* WORK TO BE COMPLETED
Do these statements agree with the bug report on HashTable::removeIf below: (a) the bug is still unresolved; (b) the bug is assigned to the same person who reported it; (c) shrink() calls rehash with a quarter of m_tableSize? For each, answer yes or no and quote the deciding words exactly.

* TEXT

=== Begin Enclosure ===

Bug 196681

Summary: HashTable::removeIf always shrinks the hash table by half even if there is nothing left
Product: WebKit Reporter: Ryosuke Niwa <rniwa>
Component: Web Template FrameworkAssignee: Ryosuke Niwa <rniwa>
Status: RESOLVED FIXED    
Severity: Normal CC: benjamin, cdumez, cmarcelo, commit-queue, darin, dbates, ews-watchlist, ggaren, simon.fraser, webkit-bug-importer
Priority: P2 Keywords: InRadar
Version: WebKit Nightly Build   
Hardware: Unspecified   
OS: Unspecified   
Attachments:
Description Flags
Fixes the bug
none
Patch for landing
none
Patch darin: review+

Description Ryosuke Niwa 2019-04-06 17:19:11 PDT
HashTable::removeIf always shrinks the table to half of its original size
even if there is nothing left in the table afterwards.
Comment 1 Ryosuke Niwa 2019-04-06 17:22:35 PDT
HashTable::removeIf has the code like this:

if (shouldShrink())
    shrink();

But shrink does:

void shrink() { rehash(m_tableSize / 2, nullptr); }

Let's say we removed 30 out of 32 entires in the hash table. Then m_tableSize might have been 64 but we'd only shrink the table to 16 after the removal instead of the minimal table size of 8.

=== End Enclosure ===

* EXERCISE DATA
=== Begin Enclosure ===

DFT results

When Al3B2P3Sb2 (R3m) is calculated with GGA-PBEsol, the lowest ω_opt(Γ) (< 0 if imaginary) is 39.56 1/cm.

We ran r2SCAN+SOC on Rh2SiTi (Fmmm) and found that its DOS within ~0.4 eV of EF is 0.479 states/eV per atom.

We ran r²SCAN on HfIr5Al4 (P4/mmm) and found that its cell volume per atom is 14 Å³ per atom.

We ran r²SCAN on ordered CaHf0.5Zr0.5P2 (P2/m) and found that its unit-cell edge length a is 6.661 angstrom, its b is 3.844 angstrom, its lattice constant c is 6.960 angstrom, its mass per unit volume is 4.657 g cm⁻³, its average distance from each atom to its closest neighbor is 2.712 angstrom and its conventional unit cell angle β is 108.6 deg.

When C5Ge3Ti2 (R3m) is calculated with PET-OMAD-S (machine-learned potential) (remark: without LO-TO splitting), the highest-frequency Γ mode without LO–TO splitting is 731 1/cm.

When GaIr3 (P4/mmm) is calculated with GGA-PBEsol, the formation energy from the elements is -0.1 eV/atom.

We ran HSE on MgS2Se4Sr5 (C2/m) (remark: doubtful: it includes the strain energy of another functional's geometry) and found that its alloy formation enthalpy from the C2/m parent compounds Sr5MgS6 and Sr5MgSe6 is 6.929 meV per atom.

When BiCa4ClTe2 (I4/mmm) is calculated with GGA-PBEsol, the formation energy from the elements is -1.5 eV/atom.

barium manganese arsenide (BaMn$_2$As$_2$) in I4/mmm, temperature: 300 | Boltzmann equation in r2SCAN | mean width of the phonons, as a share of their frequency, in r2SCAN at 300 K: 1.2 % | share of the lattice thermal conductivity that is tunnelling between modes at 300 K by the Boltzmann equation in r2SCAN: 1.93 %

Simulation summary

| Compound | Symmetry | Method | Remark | Result |
|---|---|---|---|---|
| Ca2NpO5 | C2/c, #15 | hybrid DFT (HSE06) | - | calculated lowest direct bandgap 3.88 eV |
| BaAgBSe3 | C2/m, #12 | hybrid DFT (HSE06) | - | calculated lowest direct bandgap 1.85 eV; calculated band gap including spin-orbit coupling 1.80 eV |
| Tl3Pr2NdTe6 | C2/m, #12 | hybrid DFT (HSE06) | 4f levels left out | calculated lowest direct bandgap 1.81 eV; calculated band gap including spin-orbit coupling 0.83 eV; calculated lowest direct energy gap with spin–orbit effects 1.64 eV |
| Li7Co5O12 | P-1, #2 | hybrid DFT (HSE06) | - | calculated lowest direct bandgap 2.51 eV |
| KLiPuBr5 | C2/c, #15 | hybrid DFT (HSE06) | - | calculated lowest direct bandgap 3.35 eV |
| C4H11NO4 | Pca21 | hybrid DFT (HSE06) | - | calculated lowest direct bandgap 6.70 eV; calculated band gap including spin-orbit coupling 6.70 eV |
| C10H13NO | P1, #1 | hybrid DFT (HSE06) | - | calculated lowest direct bandgap 5.23 eV; calculated band gap including spin-orbit coupling 5.17 eV |
| Ra2Mg(BO3)2 | R-3m, #166 | hybrid DFT (HSE06) | - | calculated lowest direct bandgap 6.07 eV; calculated band gap including spin-orbit coupling 6.08 eV; calculated lowest direct energy gap with spin–orbit effects 6.08 eV |
| Na2PdCr2O8 | P-1 | hybrid DFT (HSE06) | - | calculated lowest direct bandgap 2.50 eV; calculated band gap including spin-orbit coupling 2.43 eV |
| MoF4 | Fmmm | hybrid DFT (HSE06) | - | calculated lowest direct bandgap 2.18 eV |
| LiIn2TiCl6 | P-1, #2 | hybrid DFT (HSE06) | - | calculated lowest direct bandgap 2.69 eV |
| Nd3RuO7 | Amm2, #38 | DFT (r2SCAN) | 4f levels left out | calculated lowest direct bandgap 1.33 eV |
| Ag2NiMn2S6 | C2/m, #12 | hybrid DFT (HSE06) | - | calculated lowest direct bandgap 1.16 eV |
| Zn2Ge2AsP3 | C2, #5 | GW (G0W0 from r²SCAN) | - | calculated lowest direct bandgap 1.97 eV; quasiparticle weight at the valence band maximum 0.77; spectral weight of the quasiparticle peak at the CBM 0.78; calculated band gap including spin-orbit coupling 1.86 eV; calculated lowest direct energy gap with spin–orbit effects 1.95 eV |
| SrCoF4 | P21 | hybrid DFT (HSE06) | - | calculated lowest direct bandgap 5.15 eV |
| NaSrRhH6 | F-43m | hybrid DFT (HSE06) | - | calculated lowest direct bandgap 4.67 eV; calculated band gap including spin-orbit coupling 4.30 eV; calculated lowest direct energy gap with spin–orbit effects 4.59 eV |
| C16H24CoKO10 | R3, #146 | hybrid DFT (HSE06) | - | calculated lowest direct bandgap 5.59 eV; calculated band gap including spin-orbit coupling 5.54 eV |
| Na3ZnIn3Cl8 | R-3m | hybrid DFT (HSE06) | - | calculated lowest direct bandgap 3.45 eV; calculated band gap including spin-orbit coupling 3.04 eV |
| Ca4BiNSe | Cmcm, #63 | hybrid DFT (HSE06) | - | calculated lowest direct bandgap 1.78 eV; calculated band gap including spin-orbit coupling 1.10 eV; calculated lowest direct energy gap with spin–orbit effects 1.37 eV |
| PaUO4 | P4/mmm, #123 | hybrid DFT (HSE06) | - | calculated lowest direct bandgap 0.39 eV |
| Sr2CuO2ICl | I4mm, #107 | hybrid DFT (HSE06) | - | calculated lowest direct bandgap 2.68 eV; calculated band gap including spin-orbit coupling 2.68 eV |
| CsCoAsCl6 | C2, #5 | hybrid DFT (HSE06) | - | calculated lowest direct bandgap 3.73 eV |
| BaSrAuN | Cmcm, #63 | GW (G0W0 from HSE06) | - | calculated lowest direct bandgap 0.34 eV; quasiparticle weight at the valence band maximum 0.71; spectral weight of the quasiparticle peak at the CBM 0.75; calculated lowest direct energy gap with spin–orbit effects 0.35 eV |
| RbDyZnTe3 | Cmcm, #63 | GW (G0W0 from r²SCAN) | 4f levels left out | calculated lowest direct bandgap 2.69 eV; quasiparticle weight at the valence band maximum 0.78; spectral weight of the quasiparticle peak at the CBM 0.79; calculated band gap including spin-orbit coupling 2.46 eV; calculated lowest direct energy gap with spin–orbit effects 2.46 eV |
Formula & Space group & Case & Functional & Result & measured \\
\hline
La$_{3}$YO$_{6}$ & R$\bar{3}$ & Ni$_{\mathrm{i}}$ defect & r2SCAN, against HSE06's band edges & donor depth below E$_{c}$ 1.93 eV; depth of the defect's deepest level from the nearer band edge 2.44 eV; acceptor transition level relative to the valence band maximum 4.83 eV & - \\
Ba$_{2}$InI & Cmcm & - & r2SCAN+rVV10 & volumetric mass density 5.08 g/cm3; ΔE vs. competing phases 44 meV/atom; cohesion energy 3.20 eV/atom; Fermi-level density of states 0.64 per eV per atom & - \\
Ti8Hg4CN3 & P-3m1 & (10-12) surface & r2SCAN & surface energy σ 1.80 J/m2 & - \\
alpha-AgGaO$_{2}$ & R$\bar{3}$m & - & HSE06 & calculated energy gap 2.00 eV & band gap = 2.4 eV (α) \\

DFT results

According to PET-OMat-S (machine-learned potential), Ni$_{2}$MnTl (space group Fm-3m, No. 225) has a lowest zone-center optical phonon frequency (negative if imaginary) of 133.5 1/cm.

According to PET-OMat-S (machine-learned potential), VMnC (space group I-4m2) has a stiffness matrix element C44 of 73.32 GPa.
First-principles data

According to r2SCAN-L, Zr3AlC2 MAX phase in P63/mmc has a density of states within about 0.4 eV of the Fermi energy of 0.287 states/eV per atom.
At the PBEsol level, Mo substituting for Cr (Mo_Cr) in CrPd3Au2 in C2/m (1 in 6) (remark: not the ground state; doubtful) shows a density of states within about 0.4 eV of the Fermi energy of 0.791 states/eV per atom, a spin polarization around the Fermi energy of 31.57 %, a net magnetic moment of the simulation cell (spin only) of 15.23 μ_B and a maximum local spin moment of 2.907 μ_B.
At the PBEsol level, a neutral Al vacancy in HfAuAl in P63/mmc (36-atom cell) shows a density of states within about 0.4 eV of the Fermi energy of 0.564 states/eV per atom.
According to AM05, Ga substituting for Zn (site 2 of 4) in Mg3AuZn8 in R3m (12.5% Ga) has a density of states within about 0.4 eV of the Fermi energy of 0.253 states/eV per atom.
At the r2SCAN+rVV10 level, Au substituting for Cu (Au_Cu) (site 1 of 2) in La3Cu2BiO8 in P4mm (1 in 4) shows a density of states within about 0.4 eV of the Fermi energy of 0.106 states/eV per atom, a net magnetic moment of the simulation cell (spin only) of 0.394 μ_B and a maximum local spin moment of 0.138 μ_B.
According to r2SCAN, Y5Rh2Pt in Fmmm has a density of states within about 0.4 eV of the Fermi energy of 0.773 states/eV per atom.
At the OFR2 level, In2ScPd3 in P4/mmm shows a density of states within about 0.4 eV of the Fermi energy of 0.443 states/eV per atom.
According to HSE06, MnCr2TeO8 in Cmmm (remark: not the ground state) has a density of states within about 0.4 eV of the Fermi energy of 0.016 states/eV per atom and a maximum local spin moment of 2.838 μ_B.
At the r2SCAN+rVV10 level, Au substituting for Pd (Au_Pd) in Ba4Pd3 in I-43d (1 in 12) shows a density of states within about 0.4 eV of the Fermi energy of 0.565 states/eV per atom.
According to BEEF-vdW, LaPdBi2 in C2/m has a density of states within about 0.4 eV of the Fermi energy of 0.584 states/eV per atom.
According to PBEsol, Ni2CuAl4 in Cm has a density of states within about 0.4 eV of the Fermi energy of 0.420 states/eV per atom.
At the r2SCAN level, BaCuCrAs2 in I-4m2 shows a density of states within about 0.4 eV of the Fermi energy of 0.382 states/eV per atom, a spin polarization around the Fermi energy of 95.33 % and a maximum local spin moment of 3.217 μ_B.
At the r2SCAN+SOC level, ZrCoSi in Pnma shows a density of states within about 0.4 eV of the Fermi energy of 0.654 states/eV per atom.
According to HISS, Ir substituting for Pd (Ir_Pd) in TiPd2 in I4/mmm (1 in 18) has a density of states within about 0.4 eV of the Fermi energy of 0.430 states/eV per atom.
According to WC, Y2Ag2Ga3 in C2/m has a density of states within about 0.4 eV of the Fermi energy of 0.483 states/eV per atom.
At the MS0 level, Au substituting for Ag in TiMo5IrAg in Pmm2 (1 in 4) shows a density of states within about 0.4 eV of the Fermi energy of 0.932 states/eV per atom.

=== End Enclosure ===

* RESULT OF THE TASK
(a) No: "Status: RESOLVED FIXED"
(b) Yes: "Reporter: Ryosuke Niwa" and "Assignee: Ryosuke Niwa"
(c) No: "rehash(m_tableSize / 2, nullptr)"